Why do travelling waves continue after amplitude sum = 0? My professor asked an interesting question at the end of the last class, but I can't figure out the answer. The question is this (recalled from memory):
There are two travelling wave pulses moving in opposite directions along a rope with equal and opposite amplitudes.  Then when the two wave pulses meet they destructively interfere and for that instant the rope is flat.  Why do the waves continue after that point?
Here's a picture I found that illustrates the scenario

I know it's got to have something to do with the conservation laws, but I haven't been able to reason it out.  So from what I understand waves propogate because the front of the wave is pulling the part of the rope in front of it upward and the back of the wave is pulling downward and the net effect is a pulse that propogates forward in the rope (is that right?).  But then, to me, that means that if the rope is ever flat then nothing is pulling on anything else so the wave shouldn't start up again.
From a conservation perspective, I guess there's excess energy in the system and that's what keeps the waves moving, but then where's that extra energy when the waves cancel out?  Is it just converted to some sort of potential energy?
This question is really vexing! :\
 A: ACuriousMind's excellent description was missing a picture.
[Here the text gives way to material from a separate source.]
Calculations on FePd₁₃ (C2/m, No. 12) with r2SCAN yield a Fe–Pd nearest-neighbor distance of 2.58 angstrom and a first-neighbor distance r(Pd–Pd) of 2.60 angstrom. Calculations on HoGa₃ (P6₃/mmc, No. 194) with r2SCAN yield a first-neighbor distance r(Ga–Ga) of 2.61 angstrom and a Ho–Ga nearest-neighbor distance of 2.95 angstrom. Calculations on Y₆SbS₅ (C2/m, No. 12) with r2SCAN yield an Y–S nearest-neighbor distance of 2.70 angstrom and an Y–Sb nearest-neighbor distance of 2.96 angstrom. With r2SCAN, we obtain for Co₂Ir₃ (R-3m, No. 166) a Co–Ir nearest-neighbor distance of 2.58 angstrom. Calculations on Ni₃TiSn₂(PO₄)₆ (R3, No. 146) with r2SCAN+U yield a P–O nearest-neighbor distance of 1.48 angstrom, a Ti–O nearest-neighbor distance of 1.84 angstrom, a Ni–O nearest-neighbor distance of 1.95 angstrom and a Sn–O nearest-neighbor distance of 2.07 angstrom. With r2SCAN+rVV10, we obtain for C₂₈H₂₄N₂O₄S₄ (P-1, No. 2) a C–H nearest-neighbor distance of 1.08 angstrom, a C–O nearest-neighbor distance of 1.21 angstrom, a first-neighbor distance r(C–C) of 1.37 angstrom, a C–N nearest-neighbor distance of 1.40 angstrom and a C–S nearest-neighbor distance of 1.70 angstrom. Calculations on MgRuSi2 (Cmcm) with r2SCAN yield a Ru–Si nearest-neighbor distance of 2.47 angstrom and a Mg–Ru nearest-neighbor distance of 2.60 angstrom. With r2SCAN, we obtain for BaZn₂Ga₂ (I4/mmm, No. 139) a Zn–Ga nearest-neighbor distance of 2.63 angstrom and a Ba–Ga nearest-neighbor distance of 3.45 angstrom. Calculations on Ce₂YTiN₅ (Cmc2₁, No. 36) with r2SCAN yield a Ti–N nearest-neighbor distance of 1.88 angstrom, a Ce–N nearest-neighbor distance of 2.21 angstrom and an Y–N nearest-neighbor distance of 2.29 angstrom. With r2SCAN, we obtain for ThPu₂N₄ (Cmcm, No. 63) a Pu–N nearest-neighbor distance of 2.21 angstrom and a Th–N nearest-neighbor distance of 2.39 angstrom. Calculations on Rb2CePaSe4 (P2/m) with r2SCAN+rVV10 yield a Pa–Se nearest-neighbor distance of 2.94 angstrom, a Ce–Se nearest-neighbor distance of 3.00 angstrom and a Rb–Se nearest-neighbor distance of 3.40 angstrom. Calculations on KGaTe₂ (C2/c, No. 15) with r2SCAN+rVV10 yield a Ga–Te nearest-neighbor distance of 2.61 angstrom and a K–Te nearest-neighbor distance of 3.47 angstrom. With r2SCAN, we obtain for RbSrH2F (P4/mmm) a Sr–F nearest-neighbor distance of 2.36 angstrom, a Sr–H nearest-neighbor distance of 2.40 angstrom and a Rb–H nearest-neighbor distance of 3.36 angstrom. With r2SCAN, we obtain for Ti₂PdPt (Cmmm, No. 65) a Ti–Pd nearest-neighbor distance of 2.78 angstrom and a Ti–Pt nearest-neighbor distance of 2.78 angstrom. Calculations on NiPu₂O₈ (C2/m, No. 12) with r2SCAN+U yield a Pu–O nearest-neighbor distance of 1.84 angstrom and a Ni–O nearest-neighbor distance of 1.97 angstrom. Calculations on Y₇Ni₂Zn (P4/mbm, No. 127) with r2SCAN yield an Y–Ni nearest-neighbor distance of 2.78 angstrom and an Y–Zn nearest-neighbor distance of 3.12 angstrom. With r2SCAN+rVV10, we obtain for CsGdSe4 (P4/nbm) a first-neighbor distance r(Se–Se) of 2.40 angstrom, a Gd–Se nearest-neighbor distance of 3.00 angstrom and a Cs–Se nearest-neighbor distance of 3.68 angstrom. Calculations on Y₄Rh₇As₆ (Im-3m, No. 229) with r2SCAN yield a Rh–As nearest-neighbor distance of 2.57 angstrom and an Y–Rh nearest-neighbor distance of 2.96 angstrom. Calculations on Na₆ZnGe₂ (C2/m, No. 12) with r2SCAN yield a Zn–Ge nearest-neighbor distance of 2.38 angstrom, a Na–Ge nearest-neighbor distance of 2.98 angstrom and a Na–Zn nearest-neighbor distance of 3.02 angstrom. Calculations on Mg5Ga3 (Cmmm) with r2SCAN yield a Mg–Ga nearest-neighbor distance of 2.80 angstrom. Calculations on Hf₆Rh₇Ga₁₆ (Fm-3m, No. 225) with r2SCAN yield a Rh–Ga nearest-neighbor distance of 2.51 angstrom and a Hf–Ga nearest-neighbor distance of 2.73 angstrom. Calculations on Li₂UNpN₄ (I-4m2, No. 119) with r2SCAN yield a U–N nearest-neighbor distance of 2.20 angstrom, a Li–N nearest-neighbor distance of 2.22 angstrom and a Np–N nearest-neighbor distance of 2.26 angstrom. With r2SCAN, we obtain for Ce2YN3 (Immm) an Y–N nearest-neighbor distance of 2.49 angstrom and a Ce–N nearest-neighbor distance of 2.51 angstrom. With r2SCAN, we obtain for CeMgPd (P-62m, No. 189) a Mg–Pd nearest-neighbor distance of 2.73 angstrom and a Ce–Pd nearest-neighbor distance of 3.08 angstrom.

Here it is:

This clearly shows that for the wave moving to the right, the front is moving up and the rear is moving down. For the opposite wave traveling to the left, the front (now on the left) is moving down and the rear is moving up.
Summing them, you get a straight line with significant velocity.
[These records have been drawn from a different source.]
Calculated properties

Q: What does DFT (r2SCAN) give for ordered Sc$_{4}$BNSe$_{1.5}$S$_{0.5}$ [C2/m, #12]?
A: The calculated band gap E$_{g}$ is 0.00 eV.

Task: estimate the DFT (PBEsol) result for Fe$_{2}$Co$_{3}$Cu$_{3}$ [P$\bar{4}$m2, #115].
Answer: calculated band gap E$_{g}$ 0.00 eV

Task: estimate the hybrid DFT (HSE06) result for a nanosheet of NbSe$_{2}$Cl$_{2}$.
Answer: calculated band gap E$_{g}$ 2.16 eV

Task: estimate the revPBE0 result for CaH2S2 [P-3m1].
Answer: calculated band gap E$_{g}$ 5.39 eV

Q: What does optB86b-vdW give for V$_{5}$Se$_{2}$S$_{2}$ [C2/m, #12] (+3.6% (001) biaxial strain)?
A: The calculated band gap E$_{g}$ is 0.00 eV.

Task: estimate the HSE06@PBE result for ordered Sn$_{0.25}$Si$_{0.75}$O$_{2}$ [C2, #5] (+1.5% (001) biaxial strain).
Answer: calculated band gap E$_{g}$ 5.45 eV

Task: estimate the PBEsol+SOC result for Sr2PtCoSi2 [P-4m2].
Answer: calculated band gap E$_{g}$ 0.00 eV

Q: What does LAK give for CrRh$_{3}$ [Pm$\bar{3}$m, #221]?
A: The calculated band gap E$_{g}$ is 0.00 eV.

Q: What does GW (G0W0@PBE) give for ordered Ga$_{0.5}$Al$_{1.5}$BN$_{3}$ [P3m1, #156] (under an applied pressure of 10 GPa)?
A: The calculated band gap E$_{g}$ is 5.10 eV.

Task: estimate the TPSS result for rocksalt CdS [Fm$\bar{3}$m, #225] ((111) plane strained biaxially by +3.6%, remaining dimensions unchanged).
Answer: calculated band gap E$_{g}$ 0.44 eV
Experimentally, unstrained CdS (P63mc) has a band gap of 2.5 eV.

Q: What does r2SCAN50 give for Bi$_{3}$SbSe$_{2}$Te$_{4}$ [Pm, #6] (+2% (010) biaxial strain)?
A: The calculated band gap E$_{g}$ is 2.37 eV.

Q: What does HSEsol give for Zr5SSe9 [P3m1] (-3% biaxial strain in the (0001) plane)?
A: The calculated band gap E$_{g}$ is 0.43 eV.

Task: estimate the v2-sregTM result for CaIr$_{2}$In$_{2}$ [I4/mmm, #139] (uniaxial [001] strain of +3%, laterally clamped).
Answer: calculated band gap E$_{g}$ 0.00 eV

Q: What does DFT (r2SCAN) give for ZrMoCN [R3m, #160] (under an applied pressure of 6 GPa)?
A: The calculated band gap E$_{g}$ is 0.00 eV.

Task: estimate the TPSS result for Ag3Cl5 [C2/m].
Answer: calculated band gap E$_{g}$ 0.00 eV

Q: What does HISS give for IrCo$_{6}$Ni$_{5}$ [Cmmm, #65] (uniaxial [001] strain of +4.5%, laterally clamped)?
A: The calculated band gap E$_{g}$ is 0.00 eV.

Task: estimate the PBEsol+D3(BJ) result for ordered K$_{0.5}$Na$_{0.5}$TlCl$_{4}$ [I$\bar{4}$, #82] (uniaxial [100] strain of -1%).
Answer: calculated band gap E$_{g}$ 2.02 eV

Q: What does vdW-DF-C09 give for GeSb$_{6}$S$_{10}$ [R$\bar{3}$m, #166] (under an applied pressure of 0.5 GPa)?
A: The calculated band gap E$_{g}$ is 0.37 eV.

Q: What does hybrid DFT (HSE06) give for K$_{4}$BeAsP [R3m, #160]?
A: The calculated band gap E$_{g}$ is 1.65 eV.

Q: What does B1WC give for InGeP [P3m1, #156] (+0.75% (0001) biaxial strain)?
A: The calculated band gap E$_{g}$ is 0.71 eV.

Task: estimate the hybrid DFT (HSE06) result for VTaS$_{4}$ [P2$_{1}$2$_{1}$2, #18].
Answer: calculated band gap E$_{g}$ 0.00 eV

Q: What does DFT (r2SCAN) give for RuCo$_{2}$NiAl$_{2}$ [P3m1, #156] (under an applied pressure of 7.5 GPa)?
A: The calculated band gap E$_{g}$ is 0.00 eV.

Q: What does DFT (PBEsol) give for Ag$_{2}$SiSe$_{3}$ [Cc, #9] (under an applied pressure of 1.5 GPa)?
A: The calculated band gap E$_{g}$ is 1.09 eV.

Task: estimate the DFT (PBEsol) result for Lu5BiTe4 [Immm] (on the lattice of Lu5BiSe4).
Answer: calculated band gap E$_{g}$ 0.00 eV

Q: What does B3LYP give for BaNb2O6 [Pmma] (-1.2% biaxial strain in the (001) plane)?
A: The calculated band gap E$_{g}$ is 3.60 eV.
In experiments on unstrained BaNb2O6 (C2221), the band gap is 3.77 eV (powder, diffuse reflectance).

Task: estimate the hybrid DFT (HSE06) result for MgZn$_{2}$SeTe$_{2}$ [Immm, #71].
Answer: calculated band gap E$_{g}$ 0.00 eV

Task: estimate the TASK result for Be$_{8}$CoIrAl$_{2}$ [P$\bar{4}$m2, #115] (under an applied pressure of 6 GPa).
Answer: calculated band gap E$_{g}$ 0.63 eV

Task: estimate the HSE06+D3 result for AuGaP$_{2}$Se$_{6}$ [P$\bar{3}$1c, #163].
Answer: calculated band gap E$_{g}$ 1.02 eV

Q: What does optB88-vdW give for CS$_{2}$ [Cmce, #64]?
A: The calculated band gap E$_{g}$ is 2.82 eV.

Task: estimate the vdW-DF-cx result for ordered Cd$_{0.625}$Hg$_{0.375}$Se$_{0.75}$Te$_{0.25}$ [R3m, #160] (uniaxial [1$\bar{1}$00] strain of -1.5%).
Answer: calculated band gap E$_{g}$ 0.00 eV

Q: What does DFT (LDA) give for PtZn$_{2}$Ga [P6$_{3}$/mmc, #194]?
A: The calculated band gap E$_{g}$ is 0.00 eV.

Task: estimate the r2SCAN+D4 result for tetradymite-type Sb$_{2}$SeTe$_{2}$ (sheared by +5.4% between the [1$\bar{1}$00] and [0001] axes) (remark: doubtful: the gap is so narrow that the bands may be crossed or inverted).
Answer: calculated band gap E$_{g}$ 0.12 eV
As measured, unstrained Sb2SeTe2 (R-3m) has a band gap of 0.34 eV (296 K, optical transmission).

A: Just to complement the other excellent answers, here's an animation showing what two wave pulses with opposite amplitude passing through each other actually look like:

You can clearly see that, at the instant when the string is momentarily flat, it's not stationary but rather moving quite rapidly, and thus will not stay flat for long.
(Obviously, the animation depicts an idealized string with perfectly linear wave propagation and zero dispersion, but the same qualitative behavior can indeed be observed in the real world e.g. in a flexible spring.)
A: What you cannot see by drawing the picture is the velocity of the individual points of the string. Even if the string is flat at the moment of "cancellation", the string is still moving in that instant. It doesn't stop moving just because it looked flat for one instant. Your "extra" or "hidden" energy here is plain old kinetic energy.
Mathematically, the reason is that the wave-equation is second-order, hence requires both the momentary position of the string as well as the momentary velocity of each point on it to yield a unique solution.
A: Tensions and forces are still in existance in the rope fibres and recreate the waves. if you firmly and solidly confined these forces at such a node, the waves could not pass through the mode but would reflect off either side of the node (now a fixed boundary) and a phase change would be observed.   Just guessing could well be wrong?